What this calculator does

This tool finds the two acute angles of a right triangle when you know the lengths of its two legs (the sides that meet at the right angle). Because the right angle is fixed at 90°, the remaining two angles must add up to 90°. Knowing the legs is enough to pin them both down using basic trigonometry.

How to use it

Enter the length of leg a (the side opposite to angle A) and leg b (the side adjacent to angle A). The calculator returns angle A, angle B, and the hypotenuse. Any consistent unit (cm, m, inches) works since angles depend only on the ratio of the legs.

The formula explained

In a right triangle, the tangent of an angle equals the opposite side over the adjacent side. So angle \(A = \arctan(a / b)\). Since the three angles sum to 180° and one is 90°, the other acute angle is simply \(B = 90^{\circ} - A\). The hypotenuse follows from the Pythagorean theorem: \(c = \sqrt{a^{2} + b^{2}}\).

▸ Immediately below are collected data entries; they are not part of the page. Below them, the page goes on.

Relaxed structures from a DFT study of an adlayer of Cp on Sc/Si-terminated ScSi(010) (axes c < a < b)

They can include metastable forms and reference structures, such as a clean host or a free molecule. Learned potentials proposed many of the starting structures, and made any amorphous part.

A slab (C5H5Sc32Si32), relaxed in rev-vdW-DF2 with the first 32 atoms held:
74
Lattice="10.8048 0 0 -0.896 10.7675 0 0 0 27.5" pbc="T T F"
Sc 0.619 0.673 6
Sc 6.022 0.673 6
Sc 3.096 3.365 6
Sc 8.499 3.365 6
Sc 0.171 6.057 6
Sc 5.574 6.057 6
Sc 2.648 8.749 6
Sc 8.051 8.749 6
Si 3.321 0.673 6.562
Si 8.723 0.673 6.562
Si 0.395 3.365 6.562
Si 5.798 3.365 6.562
Si 2.873 6.057 6.562
Si 8.275 6.057 6.562
Si -0.053 8.749 6.562
Si 5.35 8.749 6.562
Si 4.559 2.019 8.182
Si 9.961 2.019 8.182
Si 1.634 4.711 8.182
Si 7.036 4.711 8.182
Si 4.111 7.403 8.182
Si 9.514 7.403 8.182
Si 1.186 10.095 8.182
Si 6.588 10.095 8.182
Sc 1.858 2.019 8.744
Sc 7.26 2.019 8.744
Sc 4.335 4.711 8.744
Sc 9.738 4.711 8.744
Sc 1.41 7.403 8.744
Sc 6.812 7.403 8.744
Sc 3.887 10.095 8.744
Sc 9.289 10.095 8.744
Sc 4.56 2.024 10.932
Sc 9.958 2.015 10.938
Sc 7.032 4.709 10.931
Sc 9.518 7.404 10.932
Sc 1.184 10.09 10.931
Sc 6.591 10.098 10.938
Sc 1.638 4.715 10.954
Sc 4.107 7.398 10.954
Si 1.861 2.026 11.492
Si 7.259 2.018 11.497
Si 4.325 4.718 11.528
Si 9.744 4.715 11.491
Si 1.418 7.393 11.526
Si 6.805 7.399 11.489
Si 3.884 10.088 11.488
Si 9.289 10.093 11.498
Si 3.099 3.357 13.14
Si 0.163 6.059 13.137
Si 5.587 6.053 13.128
Si 2.644 8.762 13.125
Si 0.62 0.678 13.159
Si 6.021 0.663 13.159
Si 8.505 3.366 13.158
Si 8.042 8.747 13.159
Sc 3.32 0.671 13.561
Sc 8.722 0.672 13.58
Sc 0.402 3.373 13.586
Sc 5.804 3.36 13.571
Sc 8.275 6.057 13.561
Sc 5.331 8.73 13.597
Sc -0.056 8.752 13.572
Sc 2.878 6.063 13.956
C 3.659 7.065 16.12
H 5.063 5.328 16.219
C 4.041 5.698 16.19
C 1.749 5.8 16.237
C 2.239 7.127 16.157
H 4.333 7.923 16.165
H 1.647 8.039 16.176
H 2.819 3.835 16.324
C 2.862 4.92 16.258
H 0.701 5.516 16.298

A slab (C5H5Sc32Si32), relaxed in rev-vdW-DF2 with the first 32 atoms held:
74
Lattice="10.8048 0 0 -0.896 10.7675 0 0 0 27.5" pbc="T T F"
Sc 0.619 0.673 6
Sc 6.022 0.673 6
Sc 3.096 3.365 6
Sc 8.499 3.365 6
Sc 0.171 6.057 6
Sc 5.574 6.057 6
Sc 2.648 8.749 6
Sc 8.051 8.749 6
Si 3.321 0.673 6.562
Si 8.723 0.673 6.562
Si 0.395 3.365 6.562
Si 5.798 3.365 6.562
Si 2.873 6.057 6.562
Si 8.275 6.057 6.562
Si -0.053 8.749 6.562
Si 5.35 8.749 6.562
Si 4.559 2.019 8.182
Si 9.961 2.019 8.182
Si 1.634 4.711 8.182
Si 7.036 4.711 8.182
Si 4.111 7.403 8.182
Si 9.514 7.403 8.182
Si 1.186 10.095 8.182
Si 6.588 10.095 8.182
Sc 1.858 2.019 8.744
Sc 7.26 2.019 8.744
Sc 4.335 4.711 8.744
Sc 9.738 4.711 8.744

$$A = \arctan\!\left(\frac{a}{b}\right), \quad B = 90^{\circ} - A$$$$c = \sqrt{a^{2} + b^{2}}$$
Right triangle with legs a and b, hypotenuse, and acute angles A and B labeled
Angle A is opposite leg a; angle B is the other acute angle, equal to 90 minus A.

Worked example

Suppose \(a = 3\) and \(b = 4\). Then \(A = \arctan(3/4) = \arctan(0.75) \approx 36.87^{\circ}\). Angle \(B = 90 - 36.87 = 53.13^{\circ}\). The hypotenuse is \(\sqrt{3^{2} + 4^{2}} = \sqrt{25} = 5\) — the classic 3-4-5 triangle.

$$A = \arctan\!\left(\frac{3}{4}\right) = \arctan(0.75) \approx 36.87^{\circ}$$$$B = 90 - 36.87 = 53.13^{\circ}$$$$c = \sqrt{3^{2} + 4^{2}} = \sqrt{25} = 5$$
Right triangle with legs 3 and 4 and hypotenuse 5
Worked example: legs a = 3 and b = 4 give a hypotenuse of 5 and angle A of about 36.87 degrees.

FAQ

What if leg b is 0? If \(b = 0\) the triangle is degenerate; the calculator reports angle A as 90°.

Do the units matter? No. Angles depend only on the ratio \(a/b\), so the result is the same whether you use millimeters or miles, as long as both legs use the same unit.

Why do A and B add to 90°? The angles of any triangle sum to 180°. With one angle being the 90° right angle, the two remaining acute angles must total 90°.